Otherwise, Apple Pay is great, fabulous, wonderful, nearly perfect and already a hit among iPhone, iPad, Watch, and now Mac users. Oh, and by the way, Apple Pay on the web already challenges PayPal, Braintree, and others to become the 5th most used payment technology on the web. Mostly. Kinda sorta.
Touch To Buy
What could be easier than a simple fingerprint touch to buy something? Alright, it’s not quite that easy, but it’s as easy as it gets short of a mind reading machine. Use Touch ID for easy purchases using iPhone and iPad. Ditto for Watch, but you need an iPhone for that, too. Ditto for Mac with the Apple Pay on the Web option, soon to be available on the MacBook Pro late 2016 models.
Therein lies Apple’s problem. If you’re Apple centric, you get Touch ID everywhere. A company called SimilarTech, which tracks such things, already has Apple among the Top 5 of the Top 10-thousands Sites which take payments. That’s not quite as good as it sounds because Apple Pay remains less than 10-percent of leader PayPal, but not bad for being out just a couple of months.
What’s interesting about the chart is how quickly Apple Pay made the top tier of websites, and the fact that Google Wallet is nowhere to be seen, and online giant Amazon’s Amazon Payments is so far behind. Apple Pay shows up only on a thousand or so websites while PayPal has over 1-million and Google Wallet 13,000.
Since iPhone, iPad, and Mac are minor players when it comes to marketshare, that means Apple’s customers use Apple Pay to a disproportionate rate.

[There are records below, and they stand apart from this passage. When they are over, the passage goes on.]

O 5.864 1.097 4.614
Ga 7.271 11.569 4.565
Ga 1.289 11.177 4.738
Ga 8.971 2.819 4.818
O 1.485 4.811 4.832
O 7.152 9.745 4.809
In 5.325 4.537 4.892
O 10.764 2.732 5.145
Ga 4.132 1.411 5.195
O 3.781 3.257 5.194
Ga 11.302 6.838 5.16
O 3.129 11.415 5.162
O 11.869 5.139 5.609
Ga 7.985 6.267 5.567
O 9.583 7.178 5.697
O 10.548 11.422 5.814
O 4.846 9.02 5.893
O 4.441 6.236 6.041
O 2.036 7.823 6.083
O 7.427 12.451 6.125
O 8.073 2.215 6.287
O 6.795 4.99 6.266
O 11.9 8.152 6.327
In 10.029 9.336 6.284
O 0.616 10.477 6.287
O 12.689 0.634 6.365
Ga 6.54 1.024 6.544
In 2.49 5.675 6.498
Ga 6.592 9.203 6.545
Ga 10.867 3.869 6.562
Ga 0.493 8.665 6.551
O 4.417 0.369 6.694
O 7.144 7.471 6.928
O 5.739 2.679 7.022
Ga 3.448 8.7 6.975
Ga 3.363 11.988 7.005
Ga 11.29 12.622 6.987
O 2.164 2.386 7.108
O 9.321 4.592 7.298
O 8.196 9.905 7.301
Ga 7.4 3.651 7.476
Ga 0.98 1.15 7.593
O 10.365 0.887 7.809
Ga 7.427 11.602 7.822
O 1.791 12.604 7.758
In 5.599 6.303 7.947
O 3.185 10.312 7.938
O 5.875 10.542 7.893
O 11.873 3.312 8.001
In 3.957 2.631 8.066
O 1.31 5.269 8.187
O 3.969 4.776 8.292
O 6.699 0.218 8.377
O 3.647 7.505 8.351
O 10.359 9.214 8.376
O 11.556 5.943 8.531
O 0.607 8.739 8.489
In 0.751 10.95 8.539
O 11.947 11.764 8.488
Ga 12.822 4.665 8.841
Ga 9.713 5.487 8.837
O 7.058 5.104 8.925
Ga 11.504 1.763 9.006
In 8.674 0.919 9.14
O 7.892 2.772 9.065
In 8.322 8.581 9.075
O 8.763 11.862 9.143
O 0.199 1.46 9.296
In 11.725 7.904 9.284
O 6.395 7.883 9.352
Ga 4.744 10.594 9.352
Ga 2.63 4.951 9.548
O 4.047 12.386 9.485
O 4.892 1.985 9.777
O 9.565 7.07 9.784
In 2.268 8.187 9.751
In 10.553 10.856 9.793
Ga 5.651 0.276 10.112
O 2.503 3.265 10.24
O 10.277 1.66 10.344
Ga 7.653 4.064 10.339
O 9.465 4.634 10.513
O 1.524 11.133 10.485
O 13.043 4.1 10.608
O 2.066 6.272 10.641
O 4.138 9.223 10.559
O 11.948 9.57 10.573
O 5.929 11.312 10.734
Ga 2.716 12.5 10.782
O 7.444 0.549 10.94
Ga 5.563 7.843 10.92
O 8.725 9.697 10.88
Ga 0.865 2.338 10.97
In 7.926 11.618 11.241
O 2.302 1.066 11.349
Ga 3.841 2.254 11.281
O 11.909 6.831 11.25
Ga 10.174 6.045 11.539
O 4.747 6.347 11.494
O 10.215 12.134 11.518
O 1.342 8.564 11.597
O 5.066 0.871 12.014
Ga 10.62 0.875 11.981
O 12.425 1.373 11.958
O 6.887 3.706 11.973
Ga 12.922 5.345 12.006
Ga 1.84 10.268 12.248
O 6.343 8.69 12.36
In 12.338 8.788 12.413
O 3.237 11.596 12.381
In 4.861 10.163 12.495
In 2.677 6.939 12.557
O 8.971 6.938 12.617
In 7.126 1.695 12.669
O 4.053 3.446 12.716
O 11.264 4.936 12.815
In 8.362 8.986 12.949
O 1.103 2.971 12.982
In 5.488 5.055 12.999

Relaxed surfaces of Ba2AgCu (R3m)

Miller indices refer to the conventional cell with roughly a = 4.7 Å, c = 24.0 Å. A slab's termination, or an adsorbate's site, needn't be the most stable one. Unless it was free, the lattice is the bulk crystal's, which may come from another functional.

A (0001) slab (2 Ag, 4 Ba and 2 Cu atoms), relaxed in r2SCAN+rVV10 with the first 2 atoms held:
8
Lattice="4.6102 0 0 -2.3051 3.9925 0 0 0 28.2198" pbc="T T F"
Ba 0 0 12.085
Ba 0 2.662 16.135
Ba 0 0 7.933
Ag 2.305 1.331 9.96
Cu 0 2.662 9.957
Ag 0 0 18.256
Cu 2.305 1.331 18.271
Ba 0 2.662 20.287

Si 4.185 8.416 -3.987
Si 1.334 12.284 -3.978
Si 9.061 12.327 -4.009
Si 6.126 12.845 -3.987
N 0.015 13.422 -3.95
N 7.75 13.433 -3.976
Si 8.067 15.133 -3.971
Si 5.188 19.014 -3.989
Si 9.995 19.558 -3.992
N 7.686 8.933 -3.111
N 0.001 8.955 -3.119
N 3.861 15.634 -3.122
Si 9.204 9.605 -2.938
Si 7.503 7.236 -2.809
Si -0.22 7.273 -2.836
Si 1.579 9.6 -2.815
Si 6.337 9.999 -2.806
Si 3.685 13.939 -2.824
Si 5.455 16.304 -2.808
Si 10.279 16.703 -2.809
Si 2.636 16.765 -2.821
N 1.413 6.714 -2.592
N 5.087 8.833 -2.583
N 1.222 11.288 -2.589
N 8.942 11.286 -2.62
N 5.315 13.441 -2.59
N 9.006 15.539 -2.587
N 5.041 17.985 -2.608
N 9.187 20.219 -2.609
N 1.098 15.749 -2.481
P -0.113 3.696 -2.113
N 10.167 9.173 -1.405
N 2.737 4.094 -1.252
N 6.713 7.015 -1.28
N 2.181 9.019 -1.278
N 6.588 10.802 -1.278
N 2.858 13.748 -1.295
N 10.596 13.693 -1.302
N 6.066 15.743 -1.277
N 10.471 17.539 -1.283
Si 4.225 5.034 -1.156
N 3.876 6.715 -1.165
Si 10.049 7.247 -1.203
Si 2.253 7.293 -1.181
Si 5.184 7.845 -1.162
Si 0.331 11.701 -1.167
Si 8.042 11.727 -1.183
N 0.038 13.431 -1.172
N 7.759 13.421 -1.165
Si 6.128 14.009 -1.162
Si 9.066 14.549 -1.17
Si 1.353 14.518 -1.087
N 0.04 4.348 -0.421
N 3.876 11.191 -0.322
N 7.769 17.918 -0.323
Si 7.535 6.175 -0.005
Si 2.53 10.148 -0.004
Si 11.421 12.927 -0.018
Si 6.419 16.874 -0.001
Si 9.332 17.248 -0.006

A periodic cell (N96PSi72, charge -2, atomic moments summing to 0.5 μB), relaxed in r2SCAN:
169
Lattice="0 13.4278 0 11.6288 6.7139 0 -3.8763 6.7139 -11.2395" pbc="T T T"
Si -1.346 16.881 -11.211
Si 7.532 19.59 -11.212
Si 5.439 23.975 -11.212
N -2.669 8.862 -11.03
N 1.248 11.317 -11.03
N -2.454 13.415 -11.019
N 5.298 13.414 -11.02
N 1.207 15.569 -11.02
N -2.635 18.034 -11.019
N 5.119 18.034 -11.02
N 1.417 20.125 -11.03
N 5.084 22.282 -11.019
N 2.719 9.332 -9.731
N -1.686 11.128 -9.732
N 2.842 13.14 -9.72
N 6.585 16.045 -9.72
N -1.153 16.066 -9.683
N 2.197 17.833 -9.719
N -1.039 19.844 -9.732
N 6.729 19.83 -9.684
N 6.048 24.55 -9.684
Si 1.321 12.309 -9.608
Si -1.627 12.861 -9.589
Si 6.112 12.86 -9.587
N 0.005 13.437 -9.597
N 7.745 13.439 -9.597
Si 0.32 15.142 -9.587
Si 8.064 15.143 -9.608
Si -2.568 19.028 -9.589
Si 5.192 19.016 -9.587
Si 2.239 19.566 -9.608
N 3.873 20.141 -9.597
Si 4.191 21.843 -9.589
N 3.875 15.673 -8.756
N -0.001 8.959 -8.721
N 7.751 22.387 -8.733
Si -0.248 7.258 -8.433
Si 1.595 9.596 -8.432
Si -1.352 10.023 -8.432
Si 3.633 13.992 -8.428
Si -2.31 16.331 -8.411
Si 5.452 16.304 -8.428
Si 2.54 16.723 -8.428
Si 7.537 20.7 -8.412
Si 6.397 23.415 -8.412
N -2.644 8.858 -8.229
N 1.233 11.298 -8.229
N -2.437 13.5 -8.218
N 5.268 13.454 -8.217
N 1.257 15.575 -8.217
N -2.717 18.006 -8.217
N 5.1 17.988 -8.216
N 1.407 20.149 -8.229
N 5.15 22.224 -8.217
N -1.174 6.886 -7.018
N 2.38 8.98 -7.017
N -1.21 11.011 -7.016
N 6.547 10.797 -6.879
N 2.839 13.758 -6.894
N 6.051 15.733 -6.894
N -1.684 15.796 -6.878
N 2.735 17.528 -6.895
N 6.761 20.425 -6.879
Si 2.32 7.259 -6.84
Si 8.025 11.717 -6.776
Si 0.31 11.819 -6.84
N 7.678 13.401 -6.81
N 0.005 13.514 -6.81
Si 6.068 13.996 -6.774
Si -1.626 14.056 -6.776
Si 8.994 14.512 -6.841
Si 1.326 14.612 -6.774
Si 4.231 18.411 -6.774
N 3.94 20.103 -6.81
Si 5.226 21.244 -6.776
N 3.758 11.112 -5.883
N 7.883 17.851 -5.883
N -0.016 18.055 -5.884
Si -0.201 6.49 -5.582
Si 2.236 10.022 -5.582
Si 5.352 10.526 -5.622
Si 3.575 12.8 -5.62
Si 6.513 16.849 -5.62
Si -1.321 16.968 -5.622
Si 9.588 17.078 -5.582
Si 1.537 17.37 -5.621
Si 7.594 19.525 -5.622
N 1.578 6.575 -5.46
N 1.273 11.52 -5.46
N 8.772 15.495 -5.46
N 5.097 8.822 -5.39
P 0 8.958 -5.418
N 8.96 11.326 -5.39
N 5.239 13.356 -5.413
N 1.187 15.65 -5.413
N 5.199 18.012 -5.412
N 9.197 20.156 -5.391
N -1.161 2.675 -4.089
N 6.02 11.097 -4.089
N 2.836 13.157 -4.068
N 6.573 16.03 -4.067
N 2.216 17.831 -4.068
N 6.766 19.818 -4.089
Si 2.294 6.127 -3.975
N -1.048 6.415 -4.019
N 3.922 6.702 -3.959
Si 4.193 8.412 -3.974
N 2.724 9.325 -4.02
Si 9.057 12.313 -3.974
Si 1.303 12.363 -3.974
Si 6.084 12.825 -3.99
N 7.712 13.403 -3.959
N -0.009 13.485 -3.959
Si 8.027 15.1 -3.974
Si 0.304 15.184 -3.99
N 9.948 17.85 -4.02
Si 5.237 19.009 -3.99
Si 10.003 19.578 -3.974
N 7.751 8.959 -3.121
N 3.875 15.673 -3.108
N -0.001 8.959 -2.879
Si 7.537 7.27 -2.817
Si 1.594 9.619 -2.75
Si 9.32 9.618 -2.817
Si 6.395 9.988 -2.816
Si 3.655 13.989 -2.809
Si 5.443 16.324 -2.809
Si 2.527 16.706 -2.81
Si 10.258 16.724 -2.75
Si -0.227 7.247 -2.75
N 1.437 6.747 -2.596
N 5.13 8.823 -2.586
N 1.195 11.311 -2.595
N 8.944 11.297 -2.586
N 5.288 13.447 -2.593
N 8.992 15.532 -2.596
N 1.241 15.562 -2.593
N 5.096 18.01 -2.592
N 9.179 20.185 -2.587
N 2.721 4.104 -1.28
N 6.728 7.026 -1.279
N 9.937 9.039 -1.28
N 6.588 10.812 -1.28
N 2.842 13.744 -1.28
N 6.062 15.743 -1.279
Si 4.196 5.016 -1.175
N 3.881 6.715 -1.157
Si 2.255 7.299 -1.162
Si 9.997 7.306 -1.167
Si 5.196 7.84 -1.166
N 2.227 9.035 -1.236
Si 0.307 11.743 -1.161
Si 8.059 11.73 -1.166
N 0 13.444 -1.158
N 7.743 13.432 -1.157
N 10.579 13.705 -1.236
Si 6.114 14.009 -1.176
Si 9.062 14.549 -1.162
Si 1.314 14.565 -1.176
N 10.447 17.565 -1.236
N -0.003 4.481 -0.309
N 3.877 11.197 -0.308
N 7.75 17.912 -0.309
Si 1.573 3.834 -0.011
Si 7.532 6.173 -0.003
Si 10.272 10.162 -0.003
Si 5.448 10.541 -0.003
Si 3.65 12.885 -0.011
Si 6.402 16.871 -0.01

What’s the conundrum here?
It’s that marketshare vs. usability issue that has both haunted Apple and helped make the company successful for decades. With few exceptions, everything Apple does is lower marketshare, higher premium end of the product spectrum. That automatically limits how far into the marketplace Apple Pay can go, yet, we see rapid growth when compare to online payment methods that have been around for years, have much greater marketshare, but obviously far less customer engagement.
When it comes to Apple’s App Stores, the company’s customers spend more per device than competitor’s app stores, and the same appears to be holding true for Apple Pay. Sure, it’s only on Apple, but it works so well that it get used more frequently than many of the dozens of online payment systems.
How can Apple add to the marketshare end while retaining security? I have an idea. Apple Pay via Touch ID on the new MacBook Pro models uses a built-in secure enclave chip. The fingerprint gets read and saved in a secure place. How about a Bluetooth keyboard with Touch ID? Or, a Bluetooth smart mouse with Touch ID? Or, a simple Bluetooth device that only does Touch ID for Windows PCs?
It could happen. It won’t. But it could.